One of the first people to stand on top of the world was an unheralded African-American explorer named Matthew Henson.
Henson was a critical member of fellow explorer Robert Peary’s famous expedition to the North Pole in 1909.
“Although he may have been an unsung hero to the rest of the world, Matthew Henson’s great achievement remained indelibly imprinted on the hearts of African-Americans,” said Edna Medford, chair of the history department at Howard University in Washington, during an evening to celebrate Arctic exploration and honor Henson’s 150th birthday.
Henson was a big reason the U.S. was the first nation to plant its flag at the North Pole.

“Considering the technology and the science of the day, it was much like trying to go to the moon,” Admiral Robert Papp, the special representative for the Arctic at the U.S. Department of State, said at the event, which was held amid a landscape of artwork depicting ICEBERGS at the National Building Museum.
Known as ‘The Kind One’
Born in 1866 in the immediate aftermath of the U.S. Civil War, Henson faced limited options. The son of Maryland sharecroppers, Henson first went to sea as a 12-year-old boy and became an expert seaman.
Henson and Peary first met in Washington in 1887, when Peary hired Henson to accompany him on an expedition to Nicaragua.

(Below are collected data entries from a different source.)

DFT results

crystal, case, functional, remark, result
OH-terminated α-cristobalite SiO2(101) bearing 4.9 single Si–OH groups per square nanometer, "surface Si atom (bonded to 3 O, and to C of the adsorbate; 1.7 Å below the adsorbate-free surface's top heavy atom) beside reacted C2F4 (turned into C2HF4O (with OH from the slab, on Si)), at a coverage of 0.61/nm²", PBEsol ΔSCF on r2SCAN+rVV10 geometries, "its lab check passed, but had no case like this; other products may be lower", "core-level Si 2p3/2 binding energy (from the vacuum level of the adsorbate-free surface, calibrated to one measured line) 108.19 eV; core-level Si 2p3/2 binding-energy shift (relative to the substrate's own line) -0.21 eV"
bare Si(100) p(2×2) surface with tilted dimers, "surface Si atom (bonded to 3 Si, and to N of the adsorbate; 0.2 Å below the adsorbate-free surface's top heavy atom) beside intact adsorbed SiMe3(NMe2), at a coverage of 0.85/nm²", r2SCAN ΔSCF on r2SCAN+rVV10 geometries, "its lab check passed, but had no case like this", "core-level Si 2p3/2 binding energy (from the vacuum level of the adsorbate-free surface, calibrated to one measured line) 105.07 eV; core-level Si 2p3/2 binding-energy shift (relative to the substrate's own line) 0.82 eV; initial-state part of the Si 2p3/2 shift (relative to the substrate's own line) 0.74 eV; final-state (screening) part of the Si 2p3/2 shift (relative to the substrate's own line) 0.08 eV"
bare CoSi2(111) slab whose topmost trilayer is Si–Co–Si, "Si atom (in Cl2Si; bonded to 2 Cl, and to Co of the surface) of reacted SiCl4 (split into Cl2Si (on Co) and 2 × Cl (on Co and Si)), at a coverage of 0.91/nm²", RPBE ΔSCF on r2SCAN+rVV10 geometries, "its lab check passed, but had no case like this; other products may be lower", "core-level Si 2p3/2 binding energy (from the Fermi level, calibrated to one measured line) 101.09 eV; core-level Si 2p3/2 binding-energy shift (relative to the substrate's own line) 1.59 eV"
"bare NiSi(010), in the setting Pnma, whose b is the shortest axis", "surface Si atom (bonded to 4 Ni and Si, and to N of the adsorbate; level with the adsorbate-free surface's top heavy atom) beside intact adsorbed trisilylamine, coverage 0.89 per nm²", RPBE ΔSCF on r2SCAN+rVV10 geometries, "its lab check passed, but had no case like this; the thin slab distorts; the surface is metastable, as it has a lower form; partly dissociated, with a bond stretched by over 18%; at best metastable, as a reacted form is lower", "core-level Si 2p3/2 binding energy (from the Fermi level, calibrated to one measured line) 100.22 eV; core-level Si 2p3/2 binding-energy shift (relative to the substrate's own line) 0.54 eV"
bare β-Si3N4(0001), "surface Si atom (bonded to 3 N, and to C of the adsorbate; 0.2 Å below the adsorbate-free surface's top heavy atom; one of 3 alike) beside reacted InMe3 (split into In (on N) and 3 × CH3 (on Si)), coverage 0.67 per nm²", HSE06 ΔSCF on r2SCAN+rVV10 geometries, "its lab check passed, but had no case like this; the surface is metastable, as it has a lower form; other products may be lower", "core-level Si 2p3/2 binding energy (from the vacuum level of the adsorbate-free surface, calibrated to one measured line) 106.92 eV; core-level Si 2p3/2 binding-energy shift (relative to the substrate's own line) 0.11 eV"
clean C54 TiSi2(001) surface, "Si atom (bonded to 3 H and N; one of 2 alike) of intact adsorbed trisilylamine, at a coverage of 0.64/nm²", RPBE ΔSCF on r2SCAN+rVV10 geometries, "its lab check passed, but had no case like this; the thin slab distorts; the surface is metastable, as it has a lower form; at best metastable, as a reacted form is lower; a bond of the surface opens", "core-level Si 2p3/2 binding energy (from the Fermi level, calibrated to one measured line) 101.38 eV; core-level Si 2p3/2 binding-energy shift (relative to the substrate's own line) 2.30 eV"
"hydroxylated α-Al2O3(0001), with 15.3 bridging OH per nm²", "Si atom (in Cl2HSi; bonded to H and 2 Cl, and to O of the surface) of the adsorbed product of the step O-H* + SiHCl3 → O-SiHCl2* + HCl, coverage 0.73 per nm²", PBEsol ΔSCF on r2SCAN+rVV10 geometries, "its lab check passed, but had no case like this; the product may have lower forms", "core-level Si 2p3/2 binding energy (from the vacuum level of the adsorbate-free surface, calibrated to one measured line) 106.59 eV"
DFT results

HSE06 on r2SCAN geometries gives an H atom (neighbours In at 1.85 Å (which has 5 O), In at 1.93 Å (5 O); nearest O at 2.48 and 2.60 Å) at interstitial H (charge -1; as H on metal; nearest metals In at 1.8 Å, In at 1.9 Å, In at 2.6 Å, Zn at 3.2 Å and In at 3.6 Å) in a-InGaZnO4 cooled at a rate of 270 × 10¹² K/s (remark: such values missed their lab check, which had only other elements; a learned potential made the glass; usually not the lowest form at this charge) a ²H QCC (C_Q) of 0.057 MHz and an EFG asymmetry parameter η of 0.41.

DFT results

Zr at the coincidence interface of Mo(110) with Al-terminated α-Al2O3(0001), most stable site, one solute atom per 0.77 nm², matched at 11:4 surface cells, rotated by 7.1°, Al2O3 strained by 2.4% and -3.9% by DFT-r2SCAN (remark: an idealized interface, with no sites tried inside the Al2O3) => r$_{min}$(Zr–O) measured from the solute 1.97 Å, QTAIM charge of the Zr solute 2.04 e, zirconium solute atomic volume from Voronoi analysis 14.2 Å³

DFT results

| crystal | symmetry | case | functional | remark | result |
|---|---|---|---|---|---|
| Bi3SbGe2O10 | P1, No. 1 | - | MACE-MPA-0 (machine-learned potential) | - | bulk modulus 48 GPa |
| CsNaNb2O6 | Pm, No. 6 | - | SG4 | doubtful | mean electron mass 0.50 electron masses |
| gamma2′-AuCd | - | - | HSE12 | - | density of states within about 0.4 eV of the Fermi level 0.243 states/eV per atom; highest zone-centre vibration of the computed cell 145.4 cm⁻¹ |
| LaYV2O8 | I-4m2, No. 119 | P = 12 GPa | PBEsol | - | volume 13.0 Å³ per atom |
| Mn5SSe3Te | R3m, No. 160 | in the Zn5SSe3Te lattice | PBEsol | - | density of states within about 0.2 eV of the Fermi level 0.721 states/eV per atom; spin polarisation near the Fermi level -24.17 %; largest spin moment on one atom 4.109 μB |
| Hg7S4Se3 | R3m, No. 160 | - | r2SCAN | - | energy of formation -0.23 eV per atom |
| distrontium germanide | Fm-3m, No. 225 | - | PBEsol | - | calculated band gap 0.26 eV |
| LaPdAuZn | R3m, No. 160 | in the LaPdCuZn lattice | HSE06 | without LO-TO splitting | top optical phonon 194 cm⁻¹ |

Simulation summary

compound & symmetry & system & theory & remark & result \\
\hline
Fe3Al2Ge & P63/mmc & (10-10) surface, 4.2 Å film & LDA & doubtful: it includes the strain energy of another functional's geometry & surface energy 2.25 J/m2 \\
Co$_{6}$PdMn & P-6m2 & - & PET-OMat-S (machine-learned potential) & - & formation energy 0.07 eV/atom \\
MnHfAs2O8 & I-4m2 & - & r²SCAN & not the ground state & largest spin moment on one atom 4.441 μB \\
Ti$_{3}$Te$_{4}$ & - & thin film exposing the (110) face, about 7 Å thick, with S for the outermost Te & HSE06 & - & largest spin moment on one atom 1.113 μB \\
CdYCsBr$_{6}$ & P312 & - & SOGGA & - & mean electronic relative permittivity 3.007; long-wavelength refractive index (mean over directions) 1.734; birefringence (extraordinary less ordinary index) -0.146 \\
Nb3Si2 & P4/mbm & Mn substituting for Nb (6-fold site), 1 in 18 & r²SCAN & - & substitution energy 1.21 eV \\
Pd$_{7}$Ca & Fm-3m & - & HSE06 & - & density of states within about 0.4 eV of the Fermi level 0.831 states/eV per atom \\
BaO & - & (10-10) film, about 8 Å thick, with Ca for the outermost Ba & r²SCAN & - & ionization potential 3.81 eV \\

DFT results

Sc2Pt2Ga3Al [Cm], (010) surface, 4.2 Å film by HSE06 hybrid DFT (remark: doubtful: it includes the strain energy of another functional's geometry) -> surface energy 1.63 J/m2
orthorhombic lead telluride (PbTe2) [Pnnm], (001) facet, 4.7 Å thick film by SCAN (remark: doubtful: it includes the strain energy of another functional's geometry) -> surface energy 0.16 J/m2
monoclinic Tl5Cl3Br2(010) surface [C2/m], 4.4 Å thick film by DFT (PBEsol) -> surface energy 0.11 J/m2
monoclinic intermetallic FePt2Ni6(001) surface [C2/m], 14.4 Å thick film by EAM (force field) -> surface energy 3.17 J/m2
tetragonal europium nickel germanide (EuNiGe3) [I4mm], (100) facet, 8.6 Å thick film by SevenNet-l3i5 (machine-learned potential) -> surface energy 0.63 J/m2
BaAuSn [Imm2], (100) surface, 9.9 Å film by MS0 (remark: doubtful: it includes the strain energy of another functional's geometry) -> surface energy 0.71 J/m2
Heusler YAg2In(110) surface, 7.3 Å thick film by DFT-LDA (remark: doubtful: it includes the strain energy of another functional's geometry) -> surface energy 1.30 J/m2
monoclinic B4PAs2Sb(010) surface [Cm], 8.5 Å thick film by DFT (PBEsol) -> surface energy 1.57 J/m2
orthorhombic barium calcium cadmium arsenide (BaCaCdAs2) [Cmc2_1], (100) facet, 8.8 Å thick film by MACE-MPA-0 (machine-learned potential) -> surface energy 0.78 J/m2
rhombohedral intermetallic SrCa8Bi6(0001) surface [R-3], 14.5 Å thick film by HISS+SOC (remark: doubtful: it includes the strain energy of another functional's geometry) -> surface energy 0.44 J/m2
tetragonal intermetallic RhPd4Ni4(110) surface [I4/mmm], 11.2 Å thick film by r2SCAN meta-GGA -> surface energy 1.75 J/m2
Ag5Cu4 [Fmm2], (100) surface, 7.8 Å film by HSE12 (remark: doubtful: it includes the strain energy of another functional's geometry) -> surface energy 0.99 J/m2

Calculated properties

DFT-PBEsol run on CrMg3N4 in Pmn2_1, O substituting for N (site 2 of 3), 1/16 substitution finished: net spin magnetic moment per cell = 1 μ_B, highest spin magnetic moment among all atomic sites = 0.655 μ_B
DFT-r2SCAN run on Al4Zn4Mg5 in P-1, neutral Al-on-Zn antisite, supercell size: 26 atoms finished: average nearest-neighbor outward relaxation at the defect site = 0.043 Å, largest atomic shift in the host crystal = 0.083 Å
## 180° domain wall on the (110) plane in tetragonal BaTiO3, biaxially strained by -3% in the plane perpendicular to the polarization
DFT-r2SCAN results
remark: the same calculation in r2SCAN+rVV10 missed its lab check
width 2ξ of the hyperbolic-tangent domain wall profile: 3.0 Å

## R3c-LiTaO3, 180° wall on (10-10), 180° X wall, ε_xx = ε_yy = -3%, z ∥ polar axis
r²SCAN+rVV10 results
width 2ξ of the hyperbolic-tangent domain wall profile: 1.8 Å

## R3c-LiNbO3, 180° wall on (10-10), 180° X wall, ε_xx = ε_yy = -2%, z ∥ polar axis
DFT-PBEsol results
width 2ξ of the hyperbolic-tangent domain wall profile: 1.9 Å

“I can’t get along without him,” Peary said years later when discussing his plans to reach the North Pole with fellow American explorer Donald MacMillan.
The expedition to the North Pole was nine months in the making, beginning in September 1908, when Henson joined Peary and a team of Americans and Inughuit, indigenous people of northern Greenland. The team then set off from camp in Greenland on February 28, 1909. Over rough sea ice, the explorers completed their 665-kilometer journey on April 6, 1909.
More than anything, Henson’s skills, character and determination enabled the group to reach their goal. He mastered the Inughuit language and made sure the expedition relied on effective trekking techniques passed down by the Inughuit for generations.
Henson “instantly became one of their favorite foreigners,” said Henson’s youngest great-grandson, Anaukaq Allen Matthew Henson. “They completely accepted him as their own cousin and even gave him a nickname, ‘Mahri-Paluk,’ which means ‘Matthew, The Kind One.'”
MacMillan once wrote that “Matthew Henson went to the pole with Peary because he was a better man than any one of us.”

In 1937, Henson became the first African American accepted into the Explorers Club, an elite society of accomplished explorers whose members have included U.S. President Teddy Roosevelt and Neil Armstrong, the first person to set foot on the moon.
Henson died in New York in 1955. Thirty years later, President Ronald Reagan ordered that Henson be reburied in Arlington National Cemetery to honor his contributions. Henson lies in rest next to Peary.
During a time of legalized segregation of blacks and whites in the United States, Henson’s 1909 Arctic expedition “challenged the world’s perceptions of what people of color were capable of achieving,” Medford said.